This weekend Colorado was supposed to get the biggest snowstorm of the season and of course I prepped to stay at home and enjoy comfort food and family time. One of our favorite family meals is my mom’s homemade Potato Soup recipe that is literally so rich, and creamy that it is difficult to only eat one bowl. This might just be the best recipe I have ever shared!
10 medium potatoes
1 lb of breakfast sausage
1 pint of heavy whipping cream
1.5 cups of chopped baby carrots
1 medium onion minced
3 stalks of celery chopped
1 tsp of black pepper
1 TBS of celery salt
Salt to taste
4 cups of water
1 can of cream of mushroom soup
Directions: (There is about 15 minutes of prep for this)
Brown your sausage in a pan and while you are doing that, clean, peel and dice your potatoes into whatever size you prefer.
I usually make them a bit larger but have done smaller pieces and it still tastes the same.
Chop and mince the carrots, onions and celery.
My husband hates cooked carrots and so I always mince those but they taste great left whole as well.

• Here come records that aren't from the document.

DFT results

CdIn₂SiO₆ in P6̄m2, #187
functional: r2SCAN
V/N: 12.7 Å³ per atom

ordered InSe₀.₁₂₅S₀.₈₇₅ in P3m1, #156, at 0.5 GPa
functional: PBE+D3(BJ)
V/N: 26.1 Å³ per atom

Ca6TiO8 in Fm-3m
functional: PBEsol
V/N: 13.8 Å³ per atom

rock-salt TaC in Fm-3m, +0.75% biaxial strain in the (110) plane
functional: PBEsol
V/N: 11.0 Å³ per atom
expt.: unstrained TaC (Fm-3m): volume 11.04 Å³/atom (diffraction)

omeiite (OsAs₂)
functional: LAK
V/N: 17.6 Å³ per atom
expt.: volume 16.82 Å³/atom (diffraction)

dolomite-type SrB₂SnO₆, (0001) in-plane biaxial strain of +3%
functional: PBE
V/N: 12.7 Å³ per atom
expt.: unstrained SrB2SnO6 (R-3): volume 11.82 Å³/atom (diffraction)

ZrWGe₄ in P2, #3, (001) in-plane biaxial strain of +1%
functional: PBE
V/N: 17.0 Å³ per atom

Se2MoO9 in Cmmm, at 9 GPa
functional: PBEsol
V/N: 12.3 Å³ per atom

CoCu₅ in P4/mmm, #123
functional: PBE
V/N: 11.8 Å³ per atom

Al₄PAs₂Sb in Aem2, #39
functional: PET-MAD-S 1.6+D3(BJ) (machine-learned potential)
V/N: 23.5 Å³ per atom

Li₂AuSn in F4̄3m, #216, at 3 GPa
functional: optB88-vdW
V/N: 16.9 Å³ per atom
expt.: Li2AuSn (F-43m) at ambient pressure: volume 16.68 Å³/atom (diffraction)

Zr2Nb3N5 in R-3m
functional: r2SCAN
V/N: 11.2 Å³ per atom

Co₄HfZrSi₄ in C2/m, #12, uniaxial [100] strain of +1%
functional: PBE
V/N: 13.5 Å³ per atom

PbSnHfTiO₆ in F4̄3m, #216, at 6 GPa
functional: PBE
V/N: 12.8 Å³ per atom

KLaTi₂O₆ in Amm2, #38
functional: WC
V/N: 11.8 Å³ per atom

tetragonal La₂CoO₄ in I4/mmm, #139, (110) in-plane biaxial strain of +2%
functional: MACE-MPA-0 (machine-learned potential)
V/N: 14.0 Å³ per atom
expt.: unstrained La2CoO4 (Cmce): volume 13.50 Å³/atom (diffraction)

Place all ingredients into your slow cooker. I like to layer potatoes on bottom, then veggies, then more potatoes then sausage and then more potatoes.
I love the Ziploc Slow Cooker liners. Makes for an amazingly easy clean up!
Add the can of cream of mushroom soup and the pepper, celery salt and if you would like salt then pour 4 cups of water over those spices and soup.
Place the lid on and cook on high for 4 hours. Stir periodically.
About an 30 minutes before you are ready to serve add in the pint of heavy whipping cream.